### Task details
Every line in the listing below from the one with "reflectance at 450 nm: 26 %" through the one with "reflectance at 633 nm: 47 %" is to be reproduced exactly, both ends included; leave out the rest.

### Recorded data
☆ ☆ ☆ ☆ ☆

compound; space group; case; theory; remark; calculated band-gap energy [eV]; experimental value
SnCoTe; #14; on the lattice of RhSnTe; HSE06; -; 0.2; -
ScGeNO2; #74; on the lattice of ScTiNO2; PBEsol0; -; 2.7; -
BaZn2Si; P63/mmc; on the lattice of BaLi2Si; LAK; -; 0.0; -
NbCaBa2S6; #12; at 2 GPa; HSE06; -; 0.0; -
SnH2Br2; #15; -; HSE06+D3; -; 5.0; -
FeSc2Mg; #123; -; r²SCAN; -; 0.0; -
selenium disulphide (SeS2); #164; -; DD-RSH-CAM; -; 0.9; -
Pd2Ru3Ta3; #47; -2.25% biaxial strain in the (100) plane, other dimensions held; WC; -; 0.0; -
Na2Sc2As2O; I4/mmm; +1.2% uniaxial strain along [001]; optB88-vdW; -; 0.0; -
Sn2AgNi; #11; on the lattice of NiCuSn2; HSE06; -; 0.0; -
BaYCu2Ge2; P-3m1; -; HSE03; -; 0.0; -
SnMn4Se8; #166; spins ferromagnetic; r²SCAN; -; 0.0; -
NbLu3O7; #62; -; HSEsol; -; 4.5; NbLu3O7 (alloy, Fm-3m): band gap 3.8 eV (absorption edge in optical transmission)
Ni2PdPt2Co3; #47; -1.2% uniaxial strain along [001]; r²SCAN; -; 0.0; -
famatinite Cu3SbS4; I-42m; -0.5% uniaxial strain along [001]; HSE06; doubtful; 0.5; unstrained Cu3SbS4 (famatinite, I-42m): band gap 0.74 eV (298 K)
P; Cmme; -; OFR2; -; 0.0; P (black phosphorus (orthorhombic), Cmce): band gap 0.33 eV (4.4 K, scanning tunneling spectroscopy)
AlAg2Ca; #194; -; r²SCAN; -; 0.0; -
Cd3Bi2S2Cl8; C2/m; -; rev-vdW-DF2; -; 2.6; -
Al2Ni2LaMg; #164; on the lattice of MgLaNi2Ga2; HSE06; -; 0.0; -
CdZrN2; I41/amd; -; DD-RSH-CAM; -; 1.4; -
CuAlCo5; #107; +1.6% biaxial strain in the (001) plane; HSE06; doubtful: the cell isn't fully relaxed; 0.0; -
ZnSr2Ba3O6; #5; -; PBEsol; -; 2.7; -
C4H12Br4FeP; F-43m; -1% biaxial strain in the (001) plane; TASK; -; 2.3; -
Pt8Ti; #139; -1% uniaxial strain along [110]; r²SCAN; -; 0.0; -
We ran PBEsol+SOC on TaNbN2 in P-6m2 (+3.6% biaxial strain in the (10-10) plane) and found that its calculated VBM–CBM gap is 0.00 eV.

We ran PET-OMat-S (machine-learned potential) on W₃CP₂ in R32, rhombohedral (in the unit cell of Ta₃CP₂) and found that its Voigt–Reuss–Hill shear modulus is 107.3 GPa, its VRH-averaged elastic modulus E is 266.6 GPa, its elastic stiffness constant C11 is 282.1 GPa, its elastic stiffness constant C12 is 97.99 GPa, its elastic stiffness constant C13 is 106.8 GPa and its elastic stiffness constant C33 is 376.4 GPa.

We ran DFT (PBEsol) on In₃As₂Sb in Cm, monoclinic and found that its a-axis length is 22.92 Å, its unit-cell parameter b is 4.416 Å, its cell length c is 7.624 Å, its ρ_calc is 5.620 g/cm3 and its average nearest-neighbor distance ⟨dNN⟩ is 2.665 Å.

When AlInSc₂O₆ in R3, rhombohedral (R3 atomic arrangement with 100% mixed pairs) is calculated with MACE-MPA-0+D3(BJ) (machine-learned potential), the energy relative to the R3 ordering with 54% unlike pairs is 10.63 meV atom⁻¹.

When a two-dimensional (2D) nanosheet of Al₂SeS (under an in-plane biaxial strain of +2%) is calculated with revPBE, the lowest ω_opt(Γ) (< 0 if imaginary) is 73.60 1/cm.

When Zr₂CaBaO₆ in Cmcm, orthorhombic is calculated with HSE06@PBE, the calculated VBM–CBM gap is 5.30 eV.

When Mo₄SSe₆Te in Pm, monoclinic is calculated with PBE+D3(BJ) (remark: doubtful), the effective mass of electrons is 0.54 m_e.

We ran DFT-LDA on ZnScInO₄ in R3m, rhombohedral (+1% strain applied along the [112̄0] axis) and found that its a-axis length is 3.365 Å, its cell length c is 26.05 Å, its ρ_calc is 5.595 g/cm3, its average nearest-neighbor distance ⟨dNN⟩ is 2.008 Å, its minimum first-shell distance around Sc is 1.949 Å and its distance from Sc to its farthest first-shell neighbor is 2.113 Å.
Simulation summary

## CaZr4Pd5 [P4/mmm]
r²SCAN results
reflectance at 450 nm: 31 %
reflectance at 550 nm: 49 %
reflectance at 633 nm: 58 %
reflectance at 650 nm: 60 %

## SrLa5P6 [C2/m]
r²SCAN+rVV10 results
reflectance at 450 nm: 26 %
reflectance at 550 nm: 27 %
reflectance at 633 nm: 28 %
reflectance at 650 nm: 28 %

## RuRhSn4 [I4/mcm]
r²SCAN results
reflectance at 450 nm: 43 %
reflectance at 550 nm: 43 %
reflectance at 633 nm: 47 %
reflectance at 650 nm: 48 %

## Sc8As3PS3 [R-3m]
r²SCAN results
reflectance at 450 nm: 34 %
reflectance at 550 nm: 29 %
reflectance at 633 nm: 27 %
reflectance at 650 nm: 26 %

First-principles data

optB88-vdW predicts that Ti$_{6}$PdZn (Pm-3) has a density of 5.97 g/cm³, an energy above competing phases of 5 meV/atom and a states at Fermi level of 1.45 per eV per atom.
r²SCAN predicts that K$_{4}$Ba$_{4}$Bi$_{4}$HfSn$_{3}$O$_{24}$ (I4mm) has a density of 7.09 g/cm³, an energy above competing phases of 25 meV/atom and a cohesive energy of 4.63 eV/atom.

☆ ☆ ☆ ☆ ☆

### Expected answer
reflectance at 450 nm: 26 %
reflectance at 550 nm: 27 %
reflectance at 633 nm: 28 %
reflectance at 650 nm: 28 %

## RuRhSn4 [I4/mcm]
r²SCAN results
reflectance at 450 nm: 43 %
reflectance at 550 nm: 43 %
reflectance at 633 nm: 47 %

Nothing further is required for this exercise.